Looking back at my own college search, it is a wonder it turned out as well as it did. While my parents didn't go to college, there was never any question (in their minds or mine) I would. However, given that no one in my immediate family had been through a college search — how I prepared for the process, where and when I applied, how I chose my college and the things I considered in making my final selection — meant that I was paving my own way every step of the way. In a weird way, I'm glad I didn't know then what I do now.
I was the oldest child in my family and graduated from a rural high school where most students who attended college (fewer than half, I think) stayed close to home. I took the SAT once (if SAT prep existed back then, I hadn't heard of it), I applied to one college really far away (about two hours), I handwrote one essay (I wonder if anyone proofed it for me...I remember doing it last minute), and I never stepped foot in the door of the admission office at my college. I did meet with a coach and knew two alums, all of whom I liked, so that sealed the deal for me. Fortunately, I was admitted Early Decision and the rest is history.
That I wasn't following "the rules" of the admission process was lost on me, and probably on my family. I was admitted to my top choice college, I got the financial aid I needed, and off I went. I often wonder what I would have done if I didn't get in to my dream school. I'd like to think I would have been sad for about a day, refocused my energy in a new direction, and found another dream.

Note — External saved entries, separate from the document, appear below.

Simulation summary

When Zr2CoGa (010) [P21/m, no. 11] (11.3 Å film) is calculated with HSE06 (remark: doubtful: it includes the strain energy of another functional's geometry), the surface energy is 1.85 J/m2.

We ran r2SCAN on Br substituting for Se (next to 2 Cu and 2 Rh) in Cu2RhSe4 [P2/m] (1 in 16) and found that its unit cell dimension a is 6.082 Å, its unit-cell parameter b is 3.795 Å, its cell length c is 6.726 Å, its average nearest-neighbor distance at the 4-coordinate dopant site is 2.675 Å and its volumetric strain based on volume per atom is 2.864 %.

When Cu at the Pt position (CuPt) (4-fold site) in Ca2TiPt3Si4 [C222, no. 21] (1 in 9) is calculated with PBEsol, the near-Fermi-level density of states (DOS, window half-width ≈ 0.4 eV) is 0.462 states/eV per atom.

When Au at the Cu position (AuCu) in CaNi3CuB [P6/mmm, no. 191] (1 in 6) is calculated with PET-OMat-S (machine-learned potential), the ΔE_sub is -0.52 eV.

We ran HSE06 on the (010) surface of FeCo2B [Pnma] (16.3 Å film) and found that its near-Fermi-level density of states (DOS, window half-width ≈ 0.2 eV) is 0.245 states/eV per atom, its DOS spin polarization near EF is -12.55 % and its highest spin magnetic moment among all atomic sites is 3.108 Bohr magnetons.

When Ti at the Ta position (TiTa) in TaNb2Ru5 [Pbam, no. 55] (1 in 4) is calculated with PBEsol, the near-Fermi-level density of states (DOS, window half-width ≈ 0.4 eV) is 0.601 states/eV per atom.

When a neutral As vacancy (site 2 of 7) in In7AlPAs7 [Pmm2] (32-atom cell) is calculated with MS1 (remark: doubtful), the net magnetic moment of the simulation cell (spin only) is 0.372 Bohr magnetons and the highest spin magnetic moment among all atomic sites is 0.039 Bohr magnetons.

We ran PBEsol on CdHg2ZnS4 [P3m1, no. 156] and found that its lowest optical phonon frequency at Γ (imaginary shown as negative) is 22.20 cm^-1.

Li2AgBiO4 in P2/m
functional: r2SCAN
energy of formation: -1.2 eV per atom

CsBiP2O7 in Cm
functional: r2SCAN
energy of formation: -2.2 eV per atom

Zr4TiBi3 in Cmcm
functional: PBE
energy of formation: -0.3 eV per atom

V6O13 in C2/m
functional: r2SCAN
energy of formation: -2.5 eV per atom
lab value: formation enthalpy -4456 kJ/mol (298 K)

Tc3Al in Fm-3m
functional: r2SCAN
energy of formation: -0.2 eV per atom

CuAuTe4 in P2/c
functional: r2SCAN
energy of formation: -0.1 eV per atom

UMn2Si2 in I4/mmm
functional: r2SCAN
energy of formation: -0.5 eV per atom

Ba3Ti2Tc2O11 in Cmm2
functional: r²SCAN+U
energy of formation: -2.9 eV per atom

It wasn't until I arrived at college that I realized that my preparation and approach to the process, as well as my background, were so different than many of my peers. I was exposed to a whole new world—academically, culturally, socially, socioeconomically. It many ways it was exciting; in others it was difficult and overwhelming. More than anything, it was humbling. I was grateful for my parents' small town values, their belief that good things happen to those who work hard, and their lack of cynicism (or, perhaps, knowledge) about what is sometimes perceived as the college admission game. I learned about Shakespeare and calculus, soccer and pottery, who were my friends (and who weren't), how to stand up for myself, and how to talk and walk backwards at once (yep, you guessed, that's where it all started).

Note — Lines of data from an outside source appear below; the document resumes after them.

Simulation summary

Formula  Space group  Case  Method  Result
CaGeO8P2  C2/c, #15  -  DD-r²SCANH with spin-orbit coupling  excess of the least direct gap over the band gap by DD-r2SCANH 0.28 eV
O6Sr2VW  I4/m, #87  -  HSE  net moment 0.0 μB per atom
NiS2Zr  P2/m, #10  -  r²SCAN+rVV10  volume 17 Å³ per atom
Ba8Ni  P-6m2, #187  -  r²SCAN  energy of formation 0.0 eV per atom
FIMnO3  Pnma, #62  -  r²SCAN  volume 16 Å³ per atom
LiO2Rh  Fd-3m, #227  -  r²SCAN  energy of formation -1.4 eV per atom
K2ZnF4 (potassium tetrafluorozincate)  Fd-3m, #227  compare: structure  PBEsol against the same structure  energy in PBEsol above the lower structure in its try's report 92 meV per atom
Zr3Ni3Bi4  I-43d  -  r²SCAN  volume 20 Å³ per atom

Especially in my current role at Hamilton, I value the fresh perspective and approach of families going through the college search process with their children for the first time. While it might seem intimidating, or even feel burdensome at times, I actually view their innocence as a blessing. Approaching each task, challenge or hurdle with little knowledge of the potential barriers or obstacles might just make it easier to get to the other side. And I like to think that Hamilton's special interest in students who are the first in their family to attend college contributes to making the process less nerve-racking.